Pinot Noir:  Mushrooms. The. Best. Wine. Partner. Ever. Quite simply, a match made in heaven. Specifically, mushrooms should be wild, not those tasteless button variety. We’re talking about porcini, morels, golden trumpet, shitake, whichever variety you can get ahold, or even better a mix, that has a truly “earthy” taste. A good Pinot Noir also evokes this same flavor. For this delicate grape also consider pairing earthy tubers like native potatoes, sweet potatoes, or roasted beets drizzled with a touch of truffle oil. We are drinking a lot of generous, intense Pinot Noirs from the San Antonio valley that have this earthiness but lots of fruit and body. Think Pinot pairing with veggies stops here? No way. Give hearty bean dishes a go with a Pinot with a more moderate body and fruit forward notes like Chile’s delicious porotos Granados (corn-fresh bean-pumpkin-basil stew) or a warm bean salad with sage. Honestly, this grape is a chameleon and goes well with so many vegetables. Mix it up and see what works for you.
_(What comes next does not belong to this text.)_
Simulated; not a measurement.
{"formula": "Nb2RuB2", "space_group": "P4/mnc", "property": "barrier to an atom's migration", "of": {"atom": "B", "mechanism": "vacancy", "path": "the easiest that leads in all three directions"}, "method": {"name": "r²SCAN in a supercell, on paths from nudged elastic bands in the learned potential PET-MAD", "program": "The DFT code, with UPET 0.3.1 and ASE 3.30 for the paths", "known_error": ""}, "notes": ["The barrier is the least energy, above the lowest form of one isolated vacancy, at which the hops that were found join into one network in three directions. The energy to make the vacancy, its binding to other defects, and zero-point motion are left out.", "The supercell has 80 atoms and repeats every 10.8 Å, with the crystal's lattice held. The vacancy is neutral, since the crystal is a metal.", "The potential's own figures and the size corrections come from structures that the learned potential PET-MAD relaxed and DFT didn't. The potential was trained on r²SCAN.", "Each energy has its own size correction, for the strain between the defect and its periodic copies, which the potential finds in a cell of 320 atoms.", "The search follows a limited number of forms and hops, and can miss a lower path.", "Fixed settings of the search for hops, unless a run says otherwise: BFGS relaxes the defect's forms to 0.015 eV/Å or for 150 steps, whichever comes first. Each hop is first relaxed halfway along, in up to 5 of the roomiest ways past the atoms in between. Only hops that may bear on a barrier, and a few more, get a band, by one of those ways. Another way gets one only if its middle lies below that band's top, so a lower way can be missed. A band starts with 5 to 9 images between its ends, and has springs of 1 eV/Å² and the improved tangent. FIRE moves it to 0.3 eV/Å or for 25 steps, and then, with its top image climbing and looser limits for the others, to 0.04 eV/Å or for 80 steps. A band that passes a resting place is split there. A top image that hasn't settled is then moved on its own, by BFGS. A hop is given up if its ends relax to other places, if over 0.12 eV/Å is left on its top image, or if an atom jumps over 2.2 Å between images. In a larger cell BFGS relaxes each form and saddle to 0.01 eV/Å or for 110 steps, with a saddle kept from moving along its unstable mode, or along its band if none is found. It counts as lost there if its fastest atom's distance to one of its 4 nearest neighbours changes by over 0.3 Å. Any band still running 120 minutes into the search is stopped, and so is any relaxation at 180 minutes.", "Fixed settings of the denser bands in PET-MAD: up to 12 hops that still have no saddle, and may decide the easiest path or the barrier that was asked for, get such bands from two starts, and keep the lower. Those have 7 to 35 images between their ends, whatever number the run has set, and springs of 5 eV/Å². FIRE moves them whole for up to 250 steps, and only then do their top images climb, by BFGS. They are given up 220 minutes into the search, and in this potential the search's other two limits on time are 180 minutes longer than usual.", "Fixed settings of DFT's correction of a hop: it takes up to 10 quasi-Newton steps, which start from the potential's force constants and move no atom over 0.2 Å. They end once the next is predicted to change the energy by under 0.02 eV, or 0.06 after the last that is allowed, and that change is added. A saddle whose first forces reach 0.15 eV/Å (rms) is also tested by a step off it, if any step is left."], "caution": "Some of these results are doubtful; see the notes after them.", "structure": {"cell": {"a": 5.899, "c": 6.811}, "sites": [["Nb", "8h", 0.1667, 0.313, 0], ["Ru", "4e", 0, 0, 0.2792], ["B", "8g", 0.1122, 0.6122, 0.25]], "relaxed_in": "r²SCAN", "starting_structure": "a calculated one from the Open Quantum Materials Database"}, "values": {"barrier_in_all_three_directions_eV": 4.58, "hops_calculated_in_DFT": [{"between": "two B sites", "length_Å": 3.37, "direction": "along ⟨210⟩", "saddle_above_the_lowest_form_eV": 4.07}, {"between": "two B sites", "length_Å": 3.41, "direction": "along c", "saddle_above_the_lowest_form_eV": 4.58}, {"between": "two B sites", "length_Å": 4.79, "direction": "along ⟨212⟩", "saddle_above_the_lowest_form_eV": 5.42}], "neighbours_of_the_moving_atom": {"at_the_limiting_saddle": "3 Nb at 1.98 to 2.29 Å and 2 Ru at 2.14 Å", "nearest_other_atom_there": "B at 2.97 Å", "nearest_Nb_there_had_they_not_moved": "1.54 to 2.48 Å", "nearest_Nb_when_it_is_on_its_lattice_site": "6 at 2.41 to 2.47 Å"}, "size_correction_in_the_barrier_eV": -0.08, "by_the_learned_potential_alone": {"barrier_in_all_three_directions_eV": 4.7, "energies_along_the_limiting_hop_without_size_correction_eV": [0.0, 1.03, 3.16, 4.58, 4.78, 4.47, 2.97, 0.96, 0.01], "limiting_hop_bows_by_Å": 0.7}}, "ground_state": {"method": "r²SCAN", "program": "dft", "energy_above_hull_meV_per_atom": 33, "magnetic_order": "none"}, "notes_on_the_results": {"notes": ["On the potential's vacancy and saddle, r²SCAN found forces of 0.13 eV/Å (rms). Relaxing them in r²SCAN moved atoms by up to 0.06 Å. That took 1 step for the vacancy and 1 step for the saddle.", "Of 7 candidate hops, the potential has a finished band for 6. The search dropped 1 of the 7 beforehand, for lying over about 5 eV halfway or for sliding to another resting place. With no correction for the cell's size, it has the limiting hop's top at 4.78 eV. The lowest hops that this calculation left to the potential are one of 1.87 Å along ⟨110⟩, with its top at 1.51 eV; one of 4.76 Å in the ab plane, at 5.50 eV; one of 4.79 Å along ⟨212⟩, at 5.84 eV.", "The easiest path, which crosses the crystal in the ab plane, takes 4.07 eV, by a calculation that rests partly on structures which only the potential relaxed.", "The potential's own barrier is rough, as any over 3 eV is, since a potential learns few cells that are so squeezed.", "In the supercell the potential has 4.14 eV for the saddle that limits its own easiest path, and on the same structures, with no atom moved, a second potential, PET-OMat, has 4.12 eV."]}, "run_times": {"this_property": ["The learned potential PET-MAD, relaxations and nudged elastic bands for a vacancy's hops, then single points of the smaller cell in PET-OMat (79 atoms, at least 6 paths, minima and saddles relaxed again with 319 atoms): 1.8 h on 16 vCPUs (AMD EPYC).", "The learned potential PET-MAD, finite-difference Hessian to precondition DFT's steps, 4 runs (79 atoms): 57 s to 1.7 min each on 4 vCPUs, summing to 4.6 min.", "r²SCAN single point, 12 runs (79 atoms, 75 k-points): 1.7 to 2.8 min each on 16 vCPUs (AMD EPYC), summing to 29 min.", "Together these used 37 vCPU-hours."]}}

Medium Reds: In this category, I include Merlot, Carmenere, Carignan and some of the Malbecs that are not “bodybuilders”. Although these wines are all made from different grapes and have their own unique personalities, the common thread here is smooth tannins and good acidity. This is a total turbocharger for flavor. What’s working behind the pairings is the concentration of natural sugars present in the vegetables that turns them into a manjar, or culinary delight. Once again, here we bring in earthy vegetables like spuds, beets, parsnips, pumpkins and squash, roasted peppers to complement a red of this style. Concrete examples. Roasted vegetable lasagna is an ideal mate for a red like this since its intense, deep flavor is “lightened” up by the brightness and fruitiness of the wine on the palate. However, the star pairing is, without a doubt, tomato in all its (cooked) forms. Homemade marinara sauce, roasted cherry tomatoes, roasted tomato soup, bruschetta, however you want it, the acid in those tomatoes twists and turns with the acid in these reds and leaves you wanting more.
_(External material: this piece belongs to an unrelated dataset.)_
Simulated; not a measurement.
{"series": "Capture at the (0/-1) level of Sb on a cation's site, in several hosts", "what_changes": "the host", "about": "These values are gathered from the members' own records, and the series may have further members that aren't given here. A pair of members is compared in the methods that have both. The methods disagree on it if two put it in opposite orders, each by more than any stated margin, and it's otherwise too close to tell if one is within that margin. Signs are counted likewise. A percentage is null where the mean size is within the margin. Agreement between methods doesn't show that they're right.", "quantities": [{"quantity": "the level above the valence band, in eV", "methods_and_checks": ["DFT, in supercells of 120 to 224 sites, with the screened hybrid HSE06, r²SCAN with 1/ε∞ of exact exchange (DD-r²SCAN), the middle-range hybrid HISS and plain r²SCAN. Each has its own band edges and its own curves, along the line between the two charges' minima. A small v is a vacancy. HSE06's levels passed their lab check, missing 55 measured ones, mostly in Si, Ge and GaN, by 0.13 eV on average (10% of the gap), while HISS's and r²SCAN's failed it. HSE06's differences within a host missed by 0.14 eV, nearly their own mean size, its only three in oxides were about 0.4 eV too shallow, and no gate oxide or silicon nitride was checked."], "members": [{"member": "Sb_Si in α-quartz SiO₂", "note": "Its own record has further notes.", "HSE06": 4.12, "DD-r²SCAN": 5.89, "HISS": 4.83, "r²SCAN": 3.28}, {"member": "Sb_Al in α-Al₂O₃", "HSE06": 6.8, "DD-r²SCAN": 7.81, "HISS": 7.45, "r²SCAN": 6.03}], "agreement": {"margin": 0.03, "all methods": {"on_each_member's_sign": {"agree": 2, "disagree": 0}, "on_each_pair's_order": {"agree": 1, "disagree": 0}}, "DD-r²SCAN against HSE06": {"on_each_member's_sign": {"agree": 2, "disagree": 0}, "on_each_pair's_order": {"agree": 1, "disagree": 0}, "mean_difference": 1.39, "mean_absolute_difference_as_percent_of_the_mean_size": 25.5, "mean_absolute_difference_in_changes_between_members_as_percent_of_their_mean_size": 28.4}, "HISS against HSE06": {"on_each_member's_sign": {"agree": 2, "disagree": 0}, "on_each_pair's_order": {"agree": 1, "disagree": 0}, "mean_difference": 0.68, "mean_absolute_difference_as_percent_of_the_mean_size": 12.5, "mean_absolute_difference_in_changes_between_members_as_percent_of_their_mean_size": 2.2}, "r²SCAN against HSE06": {"on_each_member's_sign": {"agree": 2, "disagree": 0}, "on_each_pair's_order": {"agree": 1, "disagree": 0}, "mean_difference": -0.805, "mean_absolute_difference_as_percent_of_the_mean_size": 14.7, "mean_absolute_difference_in_changes_between_members_as_percent_of_their_mean_size": 2.6}}}, {"quantity": "the mean of the two charges' relaxation energies, in eV", "methods_and_checks": ["DFT, in supercells of 120 to 224 sites, with the screened hybrid HSE06, r²SCAN with 1/ε∞ of exact exchange (DD-r²SCAN), the middle-range hybrid HISS and plain r²SCAN. Each has its own band edges and its own curves, along the line between the two charges' minima. A small v is a vacancy. These missed their lab check: 20 in HSE06, mostly in GaN, were too large by 0.17 eV on average (53% of their mean), as an offset and not a factor, though changes within a host were good to 28%."], "members": [{"member": "Sb_Si in α-quartz SiO₂", "note": "Its own record has further notes.", "HSE06": 1.48, "DD-r²SCAN": 1.6, "HISS": 1.6, "r²SCAN": 1.39}, {"member": "Sb_Al in α-Al₂O₃", "note": "HSE06's rests on an extended curve.", "HSE06": 1.82, "DD-r²SCAN": 2.07, "HISS": 2.02, "r²SCAN": 1.78}], "agreement": {"margin": 0.03, "all methods": {"on_each_member's_sign": {"agree": 2, "disagree": 0}, "on_each_pair's_order": {"agree": 1, "disagree": 0}}, "DD-r²SCAN against HSE06": {"on_each_member's_sign": {"agree": 2, "disagree": 0}, "on_each_pair's_order": {"agree": 1, "disagree": 0}, "mean_difference": 0.185, "mean_absolute_difference_as_percent_of_the_mean_size": 11.2, "mean_absolute_difference_in_changes_between_members_as_percent_of_their_mean_size": 38.2}, "HISS against HSE06": {"on_each_member's_sign": {"agree": 2, "disagree": 0}, "on_each_pair's_order": {"agree": 1, "disagree": 0}, "mean_difference": 0.16, "mean_absolute_difference_as_percent_of_the_mean_size": 9.7, "mean_absolute_difference_in_changes_between_members_as_percent_of_their_mean_size": 23.5}, "r²SCAN against HSE06": {"on_each_member's_sign": {"agree": 2, "disagree": 0}, "on_each_pair's_order": {"agree": 1, "disagree": 0}, "mean_difference": -0.065, "mean_absolute_difference_as_percent_of_the_mean_size": 3.9, "mean_absolute_difference_in_changes_between_members_as_percent_of_their_mean_size": 14.7}}}, {"quantity": "the classical barrier to capturing an electron, in eV, where the level is in the gap and the curves give one under 2.5", "methods_and_checks": ["DFT, in supercells of 120 to 224 sites, with the screened hybrid HSE06, r²SCAN with 1/ε∞ of exact exchange (DD-r²SCAN), the middle-range hybrid HISS and plain r²SCAN. Each has its own band edges and its own curves, along the line between the two charges' minima. A small v is a vacancy. These missed their lab check: half of 16 in HSE06 were 0.12 to 2.3 eV where the measured activation energy is under 0.09, so a high one doesn't show that the real capture is slow."], "members": [{"member": "Sb_Si in α-quartz SiO₂", "note": "Its own record has further notes.", "HSE06": 0.95, "DD-r²SCAN": 1.83, "HISS": 1.09, "r²SCAN": 0.72}, {"member": "Sb_Al in α-Al₂O₃", "note": "HSE06's rests on an extended curve.", "HSE06": 0.05, "DD-r²SCAN": 0.0, "HISS": 0.0, "r²SCAN": 0.08}], "agreement": {"margin": 0.03, "all methods": {"on_each_member's_sign": {"agree": 1, "disagree": 0, "too_close_to_tell": 1}, "on_each_pair's_order": {"agree": 1, "disagree": 0}}, "DD-r²SCAN against HSE06": {"on_each_member's_sign": {"agree": 1, "disagree": 0, "too_close_to_tell": 1}, "on_each_pair's_order": {"agree": 1, "disagree": 0}, "mean_difference": 0.415, "mean_absolute_difference_as_percent_of_the_mean_size": 93.0, "mean_absolute_difference_in_changes_between_members_as_percent_of_their_mean_size": 103.3}, "HISS against HSE06": {"on_each_member's_sign": {"agree": 1, "disagree": 0, "too_close_to_tell": 1}, "on_each_pair's_order": {"agree": 1, "disagree": 0}, "mean_difference": 0.045, "mean_absolute_difference_as_percent_of_the_mean_size": 19.0, "mean_absolute_difference_in_changes_between_members_as_percent_of_their_mean_size": 21.1}, "r²SCAN against HSE06": {"on_each_member's_sign": {"agree": 2, "disagree": 0}, "on_each_pair's_order": {"agree": 1, "disagree": 0}, "mean_difference": -0.1, "mean_absolute_difference_as_percent_of_the_mean_size": 26.0, "mean_absolute_difference_in_changes_between_members_as_percent_of_their_mean_size": 28.9}}}]}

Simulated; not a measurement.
{"material": "amorphous Si₃₀Sn₂₇Ga₂₃In₂₀ oxide", "nominal_atomic_percent": {"Ga": 8.26, "In": 7.18, "O": 64.09, "Si": 10.77, "Sn": 9.69}, "how_its_cells_were_made": "The learned potential PET-MAD-S 1.6 cooled 6 melts of about 103 atoms (starting temperature 3600 to 4100 K) at 79 to 91 K/ps, with its pressure corrected to DFT's, to 45% of their starting temperature, and then to 300 K in a few ps. VASP, in r²SCAN+rVV10 without spin, then relaxed each glass's atoms and volume at 0 K. Springs kept the hot anions from pairing. So fast a quench leaves more disorder than a real glass has, and the composition may really crystallise or unmix.", "cell": "Number 2 of 6. One cell's values scatter about the glass's.", "atoms_in_the_cell": {"Ga": 8, "In": 8, "O": 66, "Si": 11, "Sn": 10}, "structure": {"method": "A learned potential's quench, last relaxed in r²SCAN+rVV10 by our DFT code.", "cubic_cell_side_angstrom": 10.886, "positions_angstrom": {"Ga": [[10.17, 7.28, 2.83], [0.55, 10.33, 1.82], [1.23, 9.52, 4.38], [10.86, 4.78, 1.15], [0.61, 7.72, 10.72], [3.18, 3.04, 9.05], [4.86, 0.91, 6.08], [4.1, 7.48, 4.26]], "In": [[3.62, 7.06, 9.26], [8.02, 4.56, 3.41], [6.48, 9.59, 7.37], [10.33, 2.38, 3.2], [8.17, 3.84, 10.23], [1.66, 5.0, 4.0], [1.82, 2.51, 6.08], [0.63, 5.0, 8.79]], "O": [[4.67, 9.87, 6.33], [2.8, 7.89, 7.39], [1.2, 0.81, 0.52], [1.73, 0.09, 3.19], [0.9, 5.95, 6.86], [7.71, 4.8, 1.14], [8.12, 2.76, 7.43], [7.76, 10.67, 5.98], [0.08, 6.52, 4.34], [5.84, 7.34, 4.63], [3.12, 1.05, 6.74], [3.82, 1.32, 9.71], [5.69, 7.78, 9.28], [2.43, 3.59, 10.6], [8.4, 6.9, 2.52], [3.59, 9.46, 9.24], [1.66, 6.52, 9.82], [0.31, 2.94, 1.27], [9.1, 10.43, 10.65], [5.41, 9.56, 3.22], [8.04, 9.53, 3.57], [10.69, 1.83, 9.63], [3.8, 6.45, 2.81], [8.2, 7.0, 10.66], [4.21, 5.09, 0.62], [6.95, 9.33, 1.1], [7.96, 8.97, 8.73], [4.4, 1.1, 4.17], [3.93, 7.68, 0.44], [1.42, 9.21, 0.56], [9.73, 10.71, 8.16], [6.09, 6.85, 1.39], [6.03, 10.81, 10.05], [10.79, 1.72, 6.95], [8.92, 2.2, 0.39], [1.83, 4.86, 1.91], [9.38, 6.26, 7.87], [10.88, 8.99, 3.08], [3.16, 3.75, 4.94], [5.72, 2.53, 5.71], [3.35, 5.51, 7.86], [10.15, 4.67, 10.27], [8.16, 5.92, 5.2], [9.87, 0.27, 4.76], [2.85, 6.43, 5.22], [9.97, 4.54, 2.78], [10.46, 8.48, 9.44], [10.87, 6.71, 1.23], [8.6, 2.69, 4.4], [6.02, 4.41, 3.38], [1.73, 3.34, 8.01], [1.46, 0.06, 8.61], [3.7, 2.95, 2.13], [3.96, 10.41, 0.99], [10.1, 0.72, 1.84], [6.93, 0.69, 2.22], [1.19, 9.76, 6.12], [5.87, 0.75, 7.78], [4.96, 2.98, 8.49], [6.97, 7.52, 6.92], [3.01, 8.94, 4.02], [5.81, 5.25, 6.25], [0.58, 3.28, 4.66], [9.45, 8.58, 5.6], [7.05, 4.93, 8.83], [6.62, 2.19, 10.15]], "Si": [[10.6, 1.69, 0.42], [2.51, 6.4, 6.79], [6.83, 9.98, 2.61], [5.45, 1.4, 9.24], [6.67, 6.49, 5.68], [9.35, 9.6, 9.3], [3.04, 4.03, 1.14], [0.05, 0.89, 8.35], [4.53, 6.46, 1.41], [7.64, 6.43, 1.16], [8.83, 9.9, 4.93]], "Sn": [[2.8, 9.93, 7.25], [5.31, 9.1, 10.83], [7.62, 6.9, 8.77], [4.72, 3.11, 3.91], [3.71, 10.55, 2.99], [9.92, 6.71, 6.05], [2.53, 10.7, 10.42], [7.59, 0.7, 0.35], [6.37, 3.7, 7.27], [8.92, 1.61, 6.04]]}}, "density": {"method": "The volume that VASP's r²SCAN+rVV10 gave after the learned potential's quench.", "known_error": "It was 4% from the measured density (root mean square) in 45 oxide glasses and dense films.", "g_per_cm3": 5.19}, "thermal_conductivity": {"method": "Calculated by the harmonic theory of Allen and Feldman, in r²SCAN+rVV10 without spin, by our plane-wave PAW DFT code. That relaxed the cell's atoms again at its volume, to 0.003 eV/Å, and found its force constants by perturbation theory, at 500 eV and Γ. They were interpolated to 4×4×4 wavevectors, with the long-ranged forces of the Born charges. A mode's diffusivity sums its couplings to the others by the heat flux, and we gave that sum's delta function a Gaussian's standard deviation of 1.2 meV, which is four spacings of the lower half of the modes. The modes have Bose–Einstein statistics, and the structure is frozen at every temperature. Anharmonicity, the long free paths of sound waves, any electrons' heat and a film's interfaces are left out.", "known_error": "It usually reads low, and it failed its check on films. For about 55 bulk oxide glasses at room temperature, it gave a median 0.8 of the measured value, and 0.65 to 1.1 for eight in ten. About a quarter of those were measured as diffusivities, which we multiplied by our own heat capacities. For 19 oxide and nitride films the median was 0.8 too, but that range was 0.5 to 1.6, and it predicted the changes between one laboratory's films no better than assuming none. In–Zn and In–Ga–Zn oxides read 0.45 to 0.75, and no oxide of Hf or Zr could be checked. Other temperatures are nearly unchecked, and the cold values can be much lower still, as Si₃N₄'s was at 100 K.", "at_300_k_w_per_m_k": 0.721, "along_x_y_and_z_at_300_k_w_per_m_k": [0.713, 0.687, 0.762], "by_temperature_w_per_m_k": {"100 K": 0.412, "150 K": 0.538, "200 K": 0.621, "250 K": 0.679, "300 K": 0.721, "400 K": 0.774, "500 K": 0.805, "600 K": 0.824}}, "dielectric_response": {"method": "Perturbation theory in r²SCAN+rVV10 by our DFT code, on a shifted 2×2×2 mesh, with the ions' part from the harmonic modes at Γ. One soft mode can dominate that part in a cell.", "known_error": "These weren't themselves checked against measurements. In 356 oxide cells both constants were a median 2% above those of a method in VASP, whose static constant erred by about 25% against measured oxides. That one was 1.6 to 1.8 times too high for five of nine films with much La or Zr, and only 0.4 to 0.6 of the four highest measured constants, those of Nb₂O₅, SrTa₂O₆, LaLuO₃ and a bismuth borate.", "electronic_dielectric_constant": 3.51, "static_dielectric_constant": 12.2, "mean_born_charges_e": {"Ga": 2.96, "In": 3.28, "O": -1.92, "Si": 3.37, "Sn": 3.95}}, "run_times": ["r²SCAN+rVV10 relaxation, perturbation theory with a field and Allen–Feldman sums in our DFT code (103 atoms): 655 s on 16 vCPUs (AMD EPYC)."]}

Tannic Reds: Cabernet Sauvignon and Syrah are a bit more difficult to pair with vegetarian dishes since their tannic structure begs for ingredients with fat (usually animal). Of my best experiments so far, roasted eggplant has emerged as the champion given its smoky notes and inherent “meatiness”. I have made some killer dishes like vegan eggplant Parmesan (gluten free I may add, substitute almond meal for bread crumbs), and Greek vegetarian moussaka. The combo of pumpkin with sage leaves fried in olive oil (ravioli, soup, mashed) works incredibly well with Chilean coastal Syrah from San Antonio or Casablanca as the wine from this region takes on herbaceous notes of thyme and wild sage.

These pairings and tips are by no means exhaustive. It’s the tip of the iceberg on my path of learning to tastily pair vegetables and wines. What’s certain, though, is that there are thousands of possibilities.